▶ _SOURCE PASSAGE_
Kubernetes Recipe - Basic setup not working
-
New to K8s. Simply using the recipe to deploy a small 3 node cluster. Master and workers came up successfully and can ssh into each node using debian user and key. IPs are supplied to nodes via DHCP. From the master I can check the node status but <none> is specified for the ROLES of the workers:
$ kubectl get nodes NAME STATUS ROLES AGE VERSION master Ready master 22m v1.19.2 node-1 Ready <none> 15m v1.19.2 node-2 Ready <none> 15m v1.19.2 node-3 Ready <none> 15m v1.19.2
Again, never used K8 before, but this doesn't seem right?
Next, I create a deployment:
debian@master:~$ kubectl create deployment kubernetes-bootcamp --image=gcr.io/google-samples/kubernetes-bootcamp:v1 deployment.apps/kubernetes-bootcamp created
Next, I verify , but available column shows 0
$ kubectl get deployments NAME READY UP-TO-DATE AVAILABLE AGE kubernetes-bootcamp 0/1 1 0 14m
Pod is pending also:
$ kubectl get pods
NAME READY STATUS RESTARTS AGE
kubernetes-bootcamp-57978f5f5d-t6bsm 0/1 Pending 0 16mI also see taints but unsure what's needed to resolve the issue: $ kubectl describe pods Name: kubernetes-bootcamp-57978f5f5d-t6bsm Namespace: default Priority: 0 Node: <none> Labels: app=kubernetes-bootcamp pod-template-hash=57978f5f5d Annotations: <none> Status: Pending IP: IPs: <none> Controlled By: ReplicaSet/kubernetes-bootcamp-57978f5f5d Containers: kubernetes-bootcamp: Image: gcr.io/google-samples/kubernetes-bootcamp:v1 Port: <none> Host Port: <none> Environment: <none> Mounts: /var/run/secrets/kubernetes.io/serviceaccount from default-token-bqs24 (ro) Conditions: Type Status PodScheduled False Volumes: default-token-bqs24: Type: Secret (a volume populated by a Secret) SecretName: default-token-bqs24 Optional: false QoS Class: BestEffort Node-Selectors: <none> Tolerations: node.kubernetes.io/not-ready:NoExecute op=Exists for 300s node.kubernetes.io/unreachable:NoExecute op=Exists for 300s Events: Type Reason Age From Message ---- ------ ---- ---- ------- Warning FailedScheduling 63s (x13 over 17m) default-scheduler 0/4 nodes are available: 1 node(s) had taint {node-role.kubernetes.io/master: }, that the pod didn't tolerate, 3 node(s) had taint {node.kubernetes.io/disk-pressure: }, that the pod didn't tolerate.
Checking network interfaces I have the following (from the master)

▶ _ASSIGNMENT_
Using the Kubernetes forum post, explain in one to three sentences why the default-scheduler reported that 0/4 nodes were available for the kubernetes-bootcamp pod.

▶ _ENTRIES PROVIDED_
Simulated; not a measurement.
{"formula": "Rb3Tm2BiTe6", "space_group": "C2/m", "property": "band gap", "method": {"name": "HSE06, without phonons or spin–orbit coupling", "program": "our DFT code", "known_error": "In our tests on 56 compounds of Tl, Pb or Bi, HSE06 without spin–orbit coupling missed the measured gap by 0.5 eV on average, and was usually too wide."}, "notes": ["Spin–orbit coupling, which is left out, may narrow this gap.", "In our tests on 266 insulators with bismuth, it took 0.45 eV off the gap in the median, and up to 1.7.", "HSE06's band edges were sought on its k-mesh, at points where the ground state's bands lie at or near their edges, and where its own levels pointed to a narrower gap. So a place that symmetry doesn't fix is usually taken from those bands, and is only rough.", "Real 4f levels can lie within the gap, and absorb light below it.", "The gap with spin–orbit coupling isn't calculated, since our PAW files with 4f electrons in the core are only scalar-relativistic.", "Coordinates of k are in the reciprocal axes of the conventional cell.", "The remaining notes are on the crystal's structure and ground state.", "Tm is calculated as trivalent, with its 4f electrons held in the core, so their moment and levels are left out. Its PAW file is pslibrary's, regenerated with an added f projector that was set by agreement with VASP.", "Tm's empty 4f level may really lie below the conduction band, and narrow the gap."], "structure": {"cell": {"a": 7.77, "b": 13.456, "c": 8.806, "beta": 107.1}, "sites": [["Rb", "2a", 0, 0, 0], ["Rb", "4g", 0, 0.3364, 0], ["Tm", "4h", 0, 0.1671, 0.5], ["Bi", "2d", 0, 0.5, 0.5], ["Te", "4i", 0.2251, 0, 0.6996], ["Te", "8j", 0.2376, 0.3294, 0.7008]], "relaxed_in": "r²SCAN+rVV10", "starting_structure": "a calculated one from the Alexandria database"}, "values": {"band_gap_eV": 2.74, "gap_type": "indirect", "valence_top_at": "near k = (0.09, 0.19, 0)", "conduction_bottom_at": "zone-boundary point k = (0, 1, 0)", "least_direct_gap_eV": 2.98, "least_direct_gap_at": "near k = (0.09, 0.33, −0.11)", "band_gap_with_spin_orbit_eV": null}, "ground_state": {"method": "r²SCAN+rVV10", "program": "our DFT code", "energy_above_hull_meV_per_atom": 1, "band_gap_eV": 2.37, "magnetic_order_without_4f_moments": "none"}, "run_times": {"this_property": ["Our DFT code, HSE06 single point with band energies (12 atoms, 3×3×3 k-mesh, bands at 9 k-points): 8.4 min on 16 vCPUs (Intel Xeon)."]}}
* * *
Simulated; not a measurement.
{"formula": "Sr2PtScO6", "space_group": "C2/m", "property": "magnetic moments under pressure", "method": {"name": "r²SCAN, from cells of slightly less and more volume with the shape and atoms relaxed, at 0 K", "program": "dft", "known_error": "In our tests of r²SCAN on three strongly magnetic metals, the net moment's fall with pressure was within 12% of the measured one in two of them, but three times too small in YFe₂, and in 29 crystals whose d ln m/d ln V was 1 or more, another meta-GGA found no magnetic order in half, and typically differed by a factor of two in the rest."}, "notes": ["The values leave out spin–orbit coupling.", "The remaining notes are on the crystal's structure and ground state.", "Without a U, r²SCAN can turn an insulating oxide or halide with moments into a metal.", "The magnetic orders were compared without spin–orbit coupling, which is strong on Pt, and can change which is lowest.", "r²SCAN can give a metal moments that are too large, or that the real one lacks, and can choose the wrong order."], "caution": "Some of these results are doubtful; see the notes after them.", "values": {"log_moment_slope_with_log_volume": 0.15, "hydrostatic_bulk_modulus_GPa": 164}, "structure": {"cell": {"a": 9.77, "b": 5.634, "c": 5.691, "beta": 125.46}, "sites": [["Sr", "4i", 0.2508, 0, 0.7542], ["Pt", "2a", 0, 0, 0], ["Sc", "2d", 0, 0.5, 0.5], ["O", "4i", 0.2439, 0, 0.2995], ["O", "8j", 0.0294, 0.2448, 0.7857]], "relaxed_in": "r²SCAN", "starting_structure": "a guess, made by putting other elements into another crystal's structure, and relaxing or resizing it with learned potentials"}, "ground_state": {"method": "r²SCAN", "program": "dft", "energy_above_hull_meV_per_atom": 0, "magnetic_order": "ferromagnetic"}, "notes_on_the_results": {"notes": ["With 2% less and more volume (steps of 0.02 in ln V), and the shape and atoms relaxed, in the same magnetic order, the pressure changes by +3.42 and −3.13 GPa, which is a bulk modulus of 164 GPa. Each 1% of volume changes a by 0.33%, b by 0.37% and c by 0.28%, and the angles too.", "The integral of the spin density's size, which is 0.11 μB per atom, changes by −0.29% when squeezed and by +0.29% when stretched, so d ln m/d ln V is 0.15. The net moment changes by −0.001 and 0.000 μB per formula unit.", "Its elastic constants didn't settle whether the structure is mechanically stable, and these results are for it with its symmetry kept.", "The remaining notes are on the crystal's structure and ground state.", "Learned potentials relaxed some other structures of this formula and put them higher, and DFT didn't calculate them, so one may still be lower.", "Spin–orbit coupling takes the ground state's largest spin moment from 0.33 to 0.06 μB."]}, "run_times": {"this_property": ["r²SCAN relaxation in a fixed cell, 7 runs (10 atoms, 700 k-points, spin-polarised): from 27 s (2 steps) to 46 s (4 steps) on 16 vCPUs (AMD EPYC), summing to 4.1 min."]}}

▶ _REPLY_
One node had the taint {node-role.kubernetes.io/master: } and three nodes had the taint {node.kubernetes.io/disk-pressure: }. The pod didn't tolerate either taint, so none of the four nodes was available to it.